### Task to complete
Go through the data and copy each line where the word "with" shows up.

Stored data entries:

Relaxed structures: R-3c Ga2O3(0001) on P63mc CdS(0001)A

3 cells of Ga2O3(0001) on 4 of CdS(0001)A, with [1-100] along [11-20]; the film is strained by −3.9% and −3.9% in the plane and +3.1% along its normal. The learned potential PET-MAD placed the film on the substrate, for up to three pairs of terminations. DFT then relaxed up to 6 Å on each side of the interface, with the rest of the substrate held and the rest of the film rigid, and the same atoms of each slab alone.

The strained slab of R-3c Ga2O3(0001) alone (48 Ga and 72 O atoms), relaxed in r2SCAN+rVV10:
120
Lattice="8.2985 0 0 -4.1492 7.1867 0 0 0 30.24" pbc="T T F"
Ga 4.935 0.959 6.83
Ga 0.785 3.355 6.83
Ga 4.935 5.75 6.83
O 3.46 0.042 7.031
O 6.467 0.141 7.031
O 0.728 0.299 7.031
O -0.689 2.437 7.031
O 2.317 2.537 7.031
O 4.877 2.695 7.031
O 3.46 4.833 7.031
O -1.832 4.932 7.031
O 0.728 5.091 7.031
Ga 2.168 0.959 8.012
Ga 6.318 3.355 8.012
Ga 2.169 5.75 8.012
Ga 7.701 0.959 8.32
Ga 3.552 3.355 8.32
Ga -0.598 5.75 8.32
O 0.872 1.695 9.353
O 3.454 1.714 9.353
O 6.329 1.863 9.353
O -0.695 4.11 9.353
O 5.021 4.091 9.353
O 2.18 4.259 9.353
O 0.872 6.486 9.353
O 3.454 6.505 9.353
O -1.97 6.655 9.353
Ga 4.935 0.959 10.261
Ga 0.785 3.355 10.262
Ga 4.935 5.75 10.261
Ga 2.169 0.959 10.772
Ga 6.318 3.355 10.772
Ga 2.169 5.75 10.772
O 0.79 0.028 11.664
O 3.664 0.231 11.664
O 6.201 0.223 11.664
O 4.939 2.424 11.664
O -0.485 2.626 11.664
O 2.052 2.619 11.664
O 0.79 4.82 11.664
O -2.097 5.014 11.664
O 3.664 5.022 11.663
Ga 7.701 0.959 12.548
Ga 3.552 3.355 12.548
Ga -0.598 5.75 12.548
Ga 4.935 0.959 13.076
Ga 0.786 3.355 13.076
Ga 4.935 5.75 13.076
O 0.668 1.691 13.965
O 6.434 1.69 13.964
O 3.553 1.892 13.965
O 2.285 4.086 13.964
O 4.818 4.087 13.965
O -0.597 4.287 13.965
O -1.864 6.482 13.964
O 0.668 6.483 13.965
O 3.553 6.683 13.965
Ga 2.168 0.96 14.853
Ga 6.317 3.355 14.853
Ga 2.168 5.751 14.853
Ga 7.7 0.96 15.383
Ga 3.551 3.355 15.383
Ga -0.598 5.751 15.383
O 6.317 0.027 16.27
O 0.901 0.228 16.27
O 3.435 0.229 16.271
O 2.168 2.423 16.27
O -0.714 2.624 16.271
O 5.051 2.624 16.27
O -1.982 4.818 16.27
O 0.901 5.019 16.27
O 3.435 5.02 16.271
Ga 4.935 0.959 17.16
Ga 0.786 3.355 17.16
Ga 4.935 5.75 17.16
Ga 2.169 0.959 17.688
Ga 6.319 3.355 17.688
Ga 2.169 5.75 17.688
O 3.668 1.69 18.577
O 6.201 1.691 18.577
O 0.786 1.892 18.577
O -0.481 4.086 18.577
O 2.051 4.087 18.577
O 4.936 4.287 18.577
O -2.098 6.483 18.577
O 3.668 6.482 18.577
O 0.786 6.683 18.577
Ga 7.7 0.96 19.466
Ga 3.551 3.356 19.466
Ga -0.598 5.751 19.466
Ga 4.934 0.959 19.989
Ga 0.785 3.355 19.989
Ga 4.934 5.75 19.989
O 3.538 0.052 20.886
O 0.698 0.226 20.888
O 6.418 0.204 20.886
O -0.611 2.448 20.886
O 2.269 2.6 20.886
O 4.847 2.621 20.888
O 3.538 4.843 20.886
O -1.88 4.995 20.886
O 0.698 5.017 20.888
Ga 2.168 0.959 21.924
Ga 6.318 3.355 21.924
Ga 2.168 5.75 21.924
Ga 7.701 0.958 22.235
Ga 3.552 3.354 22.235
Ga -0.598 5.749 22.235
O 0.844 1.621 23.211
O 3.404 1.773 23.212
O 6.407 1.876 23.212
O 4.994 4.016 23.211
O -0.745 4.169 23.212
O 2.257 4.272 23.212
O 0.844 6.412 23.211
O 3.404 6.564 23.212
O -1.892 6.667 23.212
Ga 4.935 0.959 23.441
Ga 0.786 3.355 23.441
Ga 4.935 5.75 23.441

The interface (28 Cd, 48 Ga, 72 O and 28 S atoms), relaxed in r2SCAN+rVV10:
176
Lattice="8.2985 0 0 -4.1492 7.1867 0 0 0 56" pbc="T T F"
S 2.058 1.144 7.233
S -0.062 4.819 7.235
S 4.183 4.824 7.237
Cd 0.375 2.621 8.217
Cd 3.745 2.622 8.213
Cd 2.059 5.546 8.213
Cd -2.087 5.992 8.194
S -0.014 2.397 10.707
S 4.146 2.396 10.705
S 2.067 5.999 10.703
S -2.083 5.993 10.758
Cd 2.066 1.191 11.54
Cd 6.214 1.201 11.54
Cd -0.017 4.802 11.54
Cd 4.15 4.799 11.539
S 2.075 1.198 14.081
S 6.224 1.198 14.081
S 0 4.791 14.081
S 4.149 4.791 14.081
Cd 0 2.396 14.921
Cd 4.149 2.396 14.921
Cd -2.075 5.989 14.921
Cd 2.075 5.989 14.921
S 0 2.396 17.462
S 4.149 2.396 17.462
S -2.075 5.989 17.462
S 2.075 5.989 17.462
Cd 2.075 1.198 18.301
Cd 6.224 1.198 18.301
Cd 0 4.791 18.301
Cd 4.149 4.791 18.301
S 2.075 1.198 20.842
S 6.224 1.198 20.842
S 0 4.791 20.842
S 4.149 4.791 20.842
Cd 0 2.396 21.682
Cd 4.149 2.396 21.682
Cd -2.075 5.989 21.682
Cd 2.075 5.989 21.682
S 0 2.396 24.222
S 4.149 2.396 24.222
S -2.075 5.989 24.222
S 2.075 5.989 24.222
Cd 2.056 1.188 24.99
Cd 6.237 1.191 24.963
Cd 4.148 4.809 24.977
Cd -0.007 4.79 25.281
S 2.034 1.196 27.495
S 6.2 1.192 27.455
S 4.113 4.781 27.472
Cd 4.124 2.382 27.729
S -0.048 4.783 28.012
Cd -0.044 2.261 28.65
Cd -2.236 6.048 28.631
Cd 2.135 6.044 28.598
S 4.08 7.17 29.795
Ga 3.96 7.133 32.027
Ga 3.952 2.342 32.329
Ga -0.195 4.737 32.307
O 4.007 0.596 32.406
O -0.144 2.988 32.368
O 2.415 3.171 32.408
O 5.438 3.261 32.411
O -1.736 5.567 32.37
O 1.293 5.654 32.374
O 6.588 0.745 32.497
O 1.256 0.86 32.527
O 4.018 5.419 32.505
Ga 6.731 2.335 33.406
Ga 2.569 4.749 33.41
Ga -1.584 7.122 33.414
Ga 1.182 2.329 33.724
Ga 5.327 4.748 33.719
Ga 1.205 7.133 33.715
O -1.581 3.846 34.717
O 1.266 3.983 34.718
O -0.272 6.382 34.717
O 2.574 1.439 34.758
O -0.288 1.627 34.782
O 5.426 1.595 34.751
O 3.861 3.989 34.755
O 2.541 6.213 34.782
O -2.844 6.367 34.784
Ga 3.952 7.131 35.641
Ga 3.955 2.341 35.671
Ga -0.199 4.737 35.663
Ga 6.721 2.334 36.169
Ga 2.572 4.741 36.171
Ga -1.587 7.133 36.172
O 1.071 0.675 37.064
O 6.832 0.677 37.063
O 3.945 0.872 37.061
O 2.682 3.08 37.061
O 5.228 3.068 37.06
O -0.204 3.275 37.058
O -1.462 5.472 37.059
O 1.07 5.461 37.059
O 3.949 5.668 37.063
Ga 1.183 2.34 37.942
Ga 5.332 4.736 37.942
Ga 1.183 7.131 37.942
Ga 3.95 2.34 38.47
Ga -0.199 4.736 38.47
Ga 3.95 7.132 38.47
O 5.331 1.407 39.359
O -0.083 1.609 39.359
O 2.451 1.609 39.359
O 1.182 3.802 39.359
O -1.698 4.005 39.359
O 4.066 4.004 39.359
O -2.967 6.198 39.359
O -0.083 6.4 39.359
O 2.451 6.4 39.359
Ga 6.715 2.34 40.247
Ga 2.566 4.735 40.247
Ga -1.584 7.131 40.247
Ga 1.183 2.34 40.777
Ga 5.332 4.735 40.777
Ga 1.183 7.131 40.777
O 1.298 0.675 41.664
O 3.832 0.676 41.666
O 6.715 0.877 41.665
O -0.317 3.071 41.666
O 5.448 3.071 41.664
O 2.566 3.273 41.665
O 1.299 5.466 41.664
O 3.832 5.467 41.666
O -1.583 5.668 41.665
Ga 3.949 2.34 42.555
Ga -0.2 4.736 42.555
Ga 3.949 7.131 42.555
Ga 6.716 2.34 43.082
Ga 2.567 4.736 43.082
Ga -1.582 7.132 43.082
O -0.201 1.407 43.972
O 2.683 1.609 43.971
O 5.217 1.609 43.971
O 3.948 3.802 43.972
O -1.466 4.004 43.971
O 1.068 4.005 43.971
O -0.201 6.198 43.972
O -3.081 6.4 43.971
O 2.683 6.4 43.971
Ga 1.182 2.34 44.86
Ga 5.331 4.735 44.86
Ga 1.182 7.131 44.86
Ga 3.949 2.339 45.383
Ga -0.2 4.735 45.383
Ga 3.949 7.13 45.383
O 4.037 0.677 46.281
O 6.616 0.7 46.282
O 1.196 0.851 46.281
O -0.113 3.072 46.281
O 2.466 3.095 46.282
O 5.345 3.247 46.281
O -1.683 5.491 46.282
O 4.037 5.468 46.281
O 1.196 5.643 46.281
Ga 6.716 2.34 47.318
Ga 2.566 4.735 47.318
Ga -1.583 7.131 47.318
Ga 1.184 2.339 47.629
Ga 5.334 4.735 47.629
Ga 1.184 7.13 47.629
O 2.479 1.421 48.606
O 5.481 1.524 48.605
O -0.258 1.677 48.606
O -1.67 3.817 48.606
O 1.331 3.919 48.605
O 3.891 4.073 48.606
O 2.479 6.213 48.606
O -2.818 6.315 48.605
O -0.258 6.468 48.606
Ga 3.95 2.34 48.836
Ga -0.199 4.736 48.836
Ga 3.95 7.131 48.836

Relaxed structures: NiCu9

A uniaxial stress strained NiCu9 along [11-20]. Positive strain is tensile. The atoms and the rest of the lattice relaxed, so that the only stress is the imposed one.

NiCu9 (P-6m2), spin-polarized, relaxed in PBEsol (VASP):
{"group": "P-6m2", "cell": {"a": 2.504, "c": 20.7}, "sites": [["Cu", "1c", "1/3", "2/3", 0], ["Cu", "2g", 0, 0, 0.1006], ["Cu", "2g", 0, 0, 0.3018], ["Cu", "2h", "1/3", "2/3", 0.2013], ["Cu", "2h", "1/3", "2/3", 0.4021], ["Ni", "1b", 0, 0, 0.5]]}

NiCu9 (P-6m2), -2% uniaxial strain along [11-20], spin-polarized, relaxed in PBEsol (VASP):
{"group": "Amm2", "cell": {"a": 20.772, "b": 2.454, "c": 4.372}, "sites": [["Cu", "2a", 0, 0, 0.6711], ["Cu", "4c", 0.1006, 0, 0.9971], ["Cu", "4c", 0.2012, 0, 0.6705], ["Cu", "4c", 0.3017, 0, 0.9958], ["Cu", "4c", 0.4021, 0, 0.6696], ["Ni", "2b", 0.5, 0, 0.9962]]}

NiCu9 (P-6m2), -1% uniaxial strain along [11-20], spin-polarized, relaxed in PBEsol (VASP):
{"group": "Amm2", "cell": {"a": 20.738, "b": 2.479, "c": 4.354}, "sites": [["Cu", "2a", 0, 0, 0.6689], ["Cu", "4c", 0.1006, 0, 0.9986], ["Cu", "4c", 0.2012, 0, 0.6686], ["Cu", "4c", 0.3018, 0, 0.9979], ["Cu", "4c", 0.4021, 0, 0.6681], ["Ni", "2b", 0.5, 0, 0.998]]}

NiCu9 (P-6m2), +1% uniaxial strain along [11-20], spin-polarized, relaxed in PBEsol (VASP):
{"group": "Amm2", "cell": {"a": 20.661, "b": 2.529, "c": 4.319}, "sites": [["Cu", "2a", 0, 0, 0.3356], ["Cu", "4c", 0.1006, 0, 0.9985], ["Cu", "4c", 0.2013, 0, 0.3353], ["Cu", "4c", 0.3018, 0, 0.9978], ["Cu", "4c", 0.4021, 0, 0.3349], ["Ni", "2b", 0.5, 0, 0.998]]}

NiCu9 (P-6m2), +2% uniaxial strain along [11-20], spin-polarized, relaxed in PBEsol (VASP):
{"group": "Amm2", "cell": {"a": 20.622, "b": 2.554, "c": 4.3}, "sites": [["Cu", "2a", 0, 0, 0.338], ["Cu", "4c", 0.1006, 0, 0.9966], ["Cu", "4c", 0.2012, 0, 0.3376], ["Cu", "4c", 0.3018, 0, 0.9954], ["Cu", "4c", 0.4021, 0, 0.3369], ["Ni", "2b", 0.5, 0, 0.9958]]}

NiCu9 (P-6m2), +2% uniaxial strain along [11-20], other dimensions held, spin-polarized, relaxed in PBEsol (VASP):
{"group": "Amm2", "cell": {"a": 20.701, "b": 2.554, "c": 4.337}, "sites": [["Cu", "2a", 0, 0, 0.3364], ["Cu", "4c", 0.1007, 0, 0.998], ["Cu", "4c", 0.2013, 0, 0.3361], ["Cu", "4c", 0.3019, 0, 0.9971], ["Cu", "4c", 0.4022, 0, 0.3354], ["Ni", "2b", 0.5, 0, 0.9971]]}

Relaxed structures: Ia-3 Dy2O3(110) on R-3m GaGeTe(0001)

2 cells of Dy2O3(110) on 11 of GaGeTe(0001), with [001] along [41-50]; the film is strained by +2.8% and −3.6% in the plane and +0.3% along its normal. The learned potential PET-MAD placed the film on the substrate, for up to three pairs of terminations. DFT then relaxed up to 6 Å on each side of the interface, with the rest of the substrate held and the rest of the film rigid, and the same atoms of each slab alone.

The interface (80 Dy, 44 Ga, 44 Ge, 120 O and 44 Te atoms), relaxed in r2SCAN+rVV10:
332
Lattice="-2.0269 10.5322 0 -14.1885 -3.5107 0 0 0 53.76" pbc="T T F"
Te -14.181 -3.508 6.833
Te -12.154 0.002 6.833
Te -8.1 0.002 6.833
Te -4.046 0.002 6.833
Te -14.181 3.513 6.833
Te -10.127 3.513 6.833
Te -6.073 3.513 6.833
Te -2.019 3.513 6.833
Te -12.154 7.024 6.833
Te -8.1 7.024 6.833
Te -4.046 7.024 6.833
Ga -12.155 -2.338 8.089
Ga -14.182 1.173 8.089
Ga -10.128 1.173 8.089
Ga -6.074 1.173 8.089
Ga -2.021 1.173 8.089
Ga -12.155 4.684 8.089
Ga -8.101 4.684 8.089
Ga -4.047 4.684 8.089
Ga -10.128 8.194 8.089
Ga -6.074 8.194 8.089
Ga -2.021 8.194 8.089
Ge -12.161 -2.341 10.512
Ge -14.188 1.17 10.512
Ge -10.134 1.17 10.512
Ge -6.08 1.17 10.512
Ge -2.026 1.17 10.512
Ge -12.161 4.681 10.512
Ge -8.107 4.681 10.512
Ge -4.053 4.681 10.512
Ge -10.134 8.192 10.512
Ge -6.08 8.192 10.512
Ge -2.026 8.192 10.512
Ge -14.188 -1.17 11.325
Ge -10.135 -1.17 11.325
Ge -6.081 -1.17 11.325
Ge -12.162 2.34 11.325
Ge -8.108 2.34 11.325
Ge -4.054 2.34 11.325
Ge -14.189 5.851 11.325
Ge -10.135 5.851 11.325
Ge -6.081 5.851 11.325
Ge -2.027 5.851 11.325
Ge -4.054 9.362 11.325
Ga -14.188 -1.17 13.749
Ga -10.135 -1.17 13.749
Ga -6.081 -1.17 13.749
Ga -12.162 2.34 13.749
Ga -8.108 2.34 13.749
Ga -4.054 2.34 13.749
Ga -14.188 5.851 13.749
Ga -10.135 5.851 13.749
Ga -6.081 5.851 13.749
Ga -2.027 5.851 13.749
Ga -4.054 9.362 13.749
Te -12.162 0 15.009
Te -8.108 0 15.009
Te -4.054 0 15.009
Te 0 0 15.009
Te -14.188 3.511 15.009
Te -10.135 3.511 15.009
Te -6.081 3.511 15.009
Te -2.027 3.511 15.009
Te -12.162 7.021 15.009
Te -8.108 7.021 15.009
Te -4.054 7.021 15.009
Te -14.188 -1.17 18.575
Te -10.135 -1.17 18.575
Te -6.081 -1.17 18.575
Te -12.162 2.34 18.575
Te -8.108 2.34 18.575
Te -4.054 2.34 18.575
Te -14.189 5.851 18.575
Te -10.135 5.851 18.575
Te -6.081 5.851 18.575
Te -2.027 5.851 18.575
Te -4.054 9.362 18.575
Ga -12.162 0 19.835
Ga -8.108 0 19.835
Ga -4.054 0 19.835
Ga 0 0 19.835
Ga -14.188 3.511 19.835
Ga -10.135 3.511 19.835
Ga -6.081 3.511 19.835
Ga -2.027 3.511 19.835
Ga -12.162 7.021 19.835
Ga -8.108 7.021 19.835
Ga -4.054 7.021 19.835
Ge -12.162 0 22.259
Ge -8.108 0 22.259
Ge -4.054 0 22.259
Ge 0 0 22.259
Ge -14.188 3.511 22.259
Ge -10.135 3.511 22.259
Ge -6.081 3.511 22.259
Ge -2.027 3.511 22.259
Ge -12.162 7.021 22.259
Ge -8.108 7.021 22.259
Ge -4.054 7.021 22.259
Ge -14.191 1.171 23.03
Ge -10.134 1.171 23.044
Ge -6.083 1.18 23.048
Ge -10.13 8.177 23.03
Ge -6.071 8.185 23.036
Ge -12.163 -2.342 23.081
Ge -2.024 1.173 23.08
Ge -12.164 4.683 23.077
Ge -8.115 4.676 23.07
Ge -4.058 4.675 23.054
Ge -2.024 8.198 23.057
Ga -14.204 1.07 25.438
Ga -10.189 8.101 25.441
Ga -12.25 -2.331 25.523
Ga -10.07 1.147 25.466
Ga -2.001 1.247 25.525
Ga -6.03 1.251 25.472
Ga -4.12 4.648 25.478
Ga -12.125 4.749 25.519
Ga -8.141 4.705 25.503
Ga -6.044 8.126 25.453
Ga -1.984 8.229 25.489
Te -6.081 -1.174 26.542
Te -12.166 2.318 26.642
Te -2.042 5.851 26.636
Te -10.11 -1.195 26.691
Te -4.05 9.371 26.72
Te -8.104 2.346 26.775
Te -4.053 2.356 26.838
Te -6.114 5.833 26.776
Te -14.181 5.86 26.823
Te -14.193 -1.123 26.889
Te -10.126 5.85 26.863
O -14.214 -2.306 29.612
O -0.916 4.236 29.642
O -8.099 4.785 29.629
Dy -5.592 -1.104 29.699
O -11.055 -0.777 29.69
Dy -13.629 2.38 29.67
O -4.867 6.25 29.671
O -9.087 7.779 29.689
Dy -8.944 -1.592 29.877
Dy -1.812 0.068 29.94
O -3.948 0.363 29.916
Dy -9.875 3.615 29.932
O -12.015 3.872 29.938
Dy -2.797 5.422 29.891
O -7.298 0.039 29.997
O -15.327 3.522 30.037
Dy -12.125 -2.678 30.117
O -3.913 3.582 30.133
Dy -6.011 4.375 30.109
O -12.059 7.087 30.097
Dy -14.534 -0.597 31.274
O -9.724 1.976 31.292
Dy -8.439 6.437 31.272
O -3.628 8.991 31.307
O -13.088 1.329 31.454
Dy -4.103 1.962 31.547
O -6.247 2.595 31.521
Dy -12.202 5.474 31.537
O -14.345 6.099 31.542
O -6.998 8.339 31.453
Dy -5.053 7.239 31.644
Dy -11.16 0.215 31.652
O -1.904 1.325 31.721
O -9.993 4.84 31.72
O -9.224 -0.863 31.919
Dy -7.787 1.021 31.904
O -6.466 5.479 31.945
O -3.12 6.163 31.928
Dy -1.686 8.031 31.913
O -12.585 -1.551 31.955
Dy -2.04 -0.31 33.305
Dy -10.152 3.203 33.298
O -4.13 3.458 33.338
O -0.799 3.825 33.33
O -12.23 6.971 33.335
O -8.903 7.337 33.337
O -4.16 0.508 33.444
O -12.267 4.023 33.439
Dy -6.315 3.812 33.508
Dy -14.42 7.319 33.514
O -7.073 -0.233 33.621
Dy -13.389 2.037 33.554
O -15.178 3.276 33.639
Dy -7.305 9.054 33.553
O -11.228 1.27 33.717
O -8.113 2.467 33.685
O -5.144 8.289 33.715
O -2.03 9.487 33.69
Dy -8.685 -1.959 33.77
Dy -2.606 5.062 33.775
O -12.692 -1.627 35.06
O -1.801 0.946 35.129
Dy -3.833 2.008 35.123
O -9.909 4.456 35.129
O -6.611 5.394 35.06
Dy -11.941 5.519 35.123
O -9.307 -0.463 35.335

### Exercise solution
3 cells of Ga2O3(0001) on 4 of CdS(0001)A, with [1-100] along [11-20]; the film is strained by −3.9% and −3.9% in the plane and +3.1% along its normal. The learned potential PET-MAD placed the film on the substrate, for up to three pairs of terminations. DFT then relaxed up to 6 Å on each side of the interface, with the rest of the substrate held and the rest of the film rigid, and the same atoms of each slab alone.
2 cells of Dy2O3(110) on 11 of GaGeTe(0001), with [001] along [41-50]; the film is strained by +2.8% and −3.6% in the plane and +0.3% along its normal. The learned potential PET-MAD placed the film on the substrate, for up to three pairs of terminations. DFT then relaxed up to 6 Å on each side of the interface, with the rest of the substrate held and the rest of the film rigid, and the same atoms of each slab alone.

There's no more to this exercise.